Saturday, September 20, 2008

Sneezes can't stop me!

I refuse to allow the annual fall allergy attack to prevent me from taking a walk in such beautiful weather--but I'll admit that it did slow me down a bit, what with having to haul huge wads of tissues in my pockets. Out amongst the ragweed and freshly-mown hay is probably not the best place for my sinuses to be right now, but that's where I took them. I just can't resist such a clear, crisp day.

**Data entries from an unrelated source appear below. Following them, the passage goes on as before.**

r2SCAN+rVV10 gives LiY$_3$MgAs$_4$ in #10 (remark: without scattering by electrons) a lattice thermal conductivity along the a axis at 300 K from the Boltzmann transport equation with r2SCAN of 10.23 W m⁻¹ K⁻¹, a b-axis κ$_l$ at T = 300 K obtained by solving the BTE with the r²SCAN functional of 11.65 W m⁻¹ K⁻¹, a lattice contribution to the c-axis thermal conductivity at 300 K from Boltzmann transport theory at the r2SCAN level of 7.56 W m⁻¹ K⁻¹, a κ$_L$ (avg., isotopically pure, 300 K, r2SCAN-BTE) of 9.86 W m⁻¹ K⁻¹ and a r2SCAN Boltzmann-transport lattice thermal conductivity κ$_l$ along the best-conducting direction at 300 K of 11.65 W m⁻¹ K⁻¹.

r²SCAN gives ZnCo$_2$O$_4$ in #10 a lattice thermal conductivity along the a axis at 300 K from the Boltzmann transport equation with r2SCAN of 12.24 W m⁻¹ K⁻¹, a b-axis κ$_l$ at T = 300 K obtained by solving the BTE with the r²SCAN functional of 16.41 W m⁻¹ K⁻¹, a lattice contribution to the c-axis thermal conductivity at 300 K from Boltzmann transport theory at the r2SCAN level of 5.19 W m⁻¹ K⁻¹, a phonon mean free path at which the normalized cumulative κ$_L$ reaches 0.5 (BTE with r2SCAN, T = 300 K) of 8.2 nm, a κ$_L$ (avg., isotopically pure, 300 K, r2SCAN-BTE) of 11.01 W m⁻¹ K⁻¹ and a four-phonon scattering fraction for heat-carrying modes at 300 K from the Boltzmann transport equation with r2SCAN of 17.7 %.

r²SCAN predicts that HfSnO$_4$ in #47 has a lattice thermal conductivity along the a axis at 300 K from the Boltzmann transport equation with r2SCAN of 20.56 W m⁻¹ K⁻¹, a b-axis κ$_l$ at T = 300 K obtained by solving the BTE with the r²SCAN functional of 23.00 W m⁻¹ K⁻¹, a lattice contribution to the c-axis thermal conductivity at 300 K from Boltzmann transport theory at the r2SCAN level of 36.31 W m⁻¹ K⁻¹, a phonon mean free path at which the normalized cumulative κ$_L$ reaches 0.5 (BTE with r2SCAN, T = 300 K) of 52.3 nm, a κ$_L$ (avg., isotopically pure, 300 K, r2SCAN-BTE) of 27.18 W m⁻¹ K⁻¹ and a four-phonon scattering fraction for heat-carrying modes at 300 K from the Boltzmann transport equation with r2SCAN of 4.4 %.

r²SCAN gives GdZnPO in #166 (remark: without scattering by spins) a lattice thermal conductivity along the a axis at 300 K from the Boltzmann transport equation with r2SCAN of 9.87 W m⁻¹ K⁻¹, a b-axis κ$_l$ at T = 300 K obtained by solving the BTE with the r²SCAN functional of 9.87 W m⁻¹ K⁻¹, a lattice contribution to the c-axis thermal conductivity at 300 K from Boltzmann transport theory at the r2SCAN level of 5.02 W m⁻¹ K⁻¹, a κ$_L$ (avg., isotopically pure, 300 K, r2SCAN-BTE) of 8.45 W m⁻¹ K⁻¹ and a r2SCAN Boltzmann-transport lattice thermal conductivity κ$_l$ along the best-conducting direction at 300 K of 9.87 W m⁻¹ K⁻¹.

r2SCAN+rVV10 gives Tl$_2$In$_{10}$Sn$_3$Te$_{19}$ in #5 a lattice thermal conductivity along the a axis at 300 K from the Boltzmann transport equation with r2SCAN of 0.29 W m⁻¹ K⁻¹, a b-axis κ$_l$ at T = 300 K obtained by solving the BTE with the r²SCAN functional of 0.24 W m⁻¹ K⁻¹, a lattice contribution to the c-axis thermal conductivity at 300 K from Boltzmann transport theory at the r2SCAN level of 0.22 W m⁻¹ K⁻¹, a phonon mean free path at which the normalized cumulative κ$_L$ reaches 0.5 (BTE with r2SCAN, T = 300 K) of 25.7 nm, a κ$_L$ (avg., isotopically pure, 300 K, r2SCAN-BTE) of 0.25 W m⁻¹ K⁻¹ and a four-phonon scattering fraction for heat-carrying modes at 300 K from the Boltzmann transport equation with r2SCAN of 17.2 %.

r2SCAN+rVV10 gives HgTe$_6$ in #5 a lattice thermal conductivity along the a axis at 300 K from the Boltzmann transport equation with r2SCAN of 0.56 W m⁻¹ K⁻¹, a b-axis κ$_l$ at T = 300 K obtained by solving the BTE with the r²SCAN functional of 0.48 W m⁻¹ K⁻¹, a lattice contribution to the c-axis thermal conductivity at 300 K from Boltzmann transport theory at the r2SCAN level of 0.66 W m⁻¹ K⁻¹, a phonon mean free path at which the normalized cumulative κ$_L$ reaches 0.5 (BTE with r2SCAN, T = 300 K) of 17.8 nm, a κ$_L$ (avg., isotopically pure, 300 K, r2SCAN-BTE) of 0.57 W m⁻¹ K⁻¹ and a four-phonon scattering fraction for heat-carrying modes at 300 K from the Boltzmann transport equation with r2SCAN of 19.2 %.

Hopeful and I have worked out a particular rhythm on our walks: I plod along at my usual pace (a bit slower today because it's hard to walk straight up a steep hill when your sinuses feel as if they've been invaded by live baby hippos) while she goes bounding off into the fields or the woods along the road. If I don't see or hear from her for a while, I whistle and she comes bursting out of the woods about 50 feet ahead of me and sits there looking at me with impatiently, as if to say, "Where've you been?"

Last week a big buck jumped out of the woods right in front of her and ran across the road with Hopeful in close pursuit, not that it did her any good. I doubt that she'll drag a deer carcass onto the front porch the way she did with a squirrel recently: I opened the front door to find the dead squirrel plopped down right there with Hopeful gleefully wagging her tail and begging for applause. I wanted to tell her that a dead squirrel is not my very favorite thing to see right outside the front door, but I couldn't resist those hopeful eyes. "Good dog," I said, but my heart wasn't in it.

At one point on our walk today, Hopeful hung back and hovered behind me as if nervous. What was she afraid of? I looked around and saw no other dogs, no cars, no deer--but there in the yard of a house nearby was a toddler clad only in a diaper and a frilly pink hat. Okay: the dog is not the least bit intimidated by a deer twice her size, but she's frightened of a two-year-old girl? Maybe she once suffered trauma at the hands of a little girl--maybe the sight of a toddler in a frilly pink hat brings back memories too horrible to speak of. Whatever the problem was, she's not sharing.

I'm just happy that she shares my walks, although I didn't appreciate her attempts to share my used tissues. I generally carry a dog treat in my pocket when we go for a walk, but this time the treats were crowded out by all those tissues. Every time I put a hand in my pocket to take out a clean tissue or stash a used one, Hopeful came running to see what I had in my hand. "You don't want this," I told her. "It's icky." I'm not sure she believed me.

She got her reward when we arrived back home: a nice doggy treat and some fresh clean water. My reward was knowing that I'd survived, that it'll take more than a horde of nasty allergens to confine me to the house. I defy pollen! I spit on mold! I laugh out loud at allergies!

Or I would, except laughter tends to bring on a coughing fit.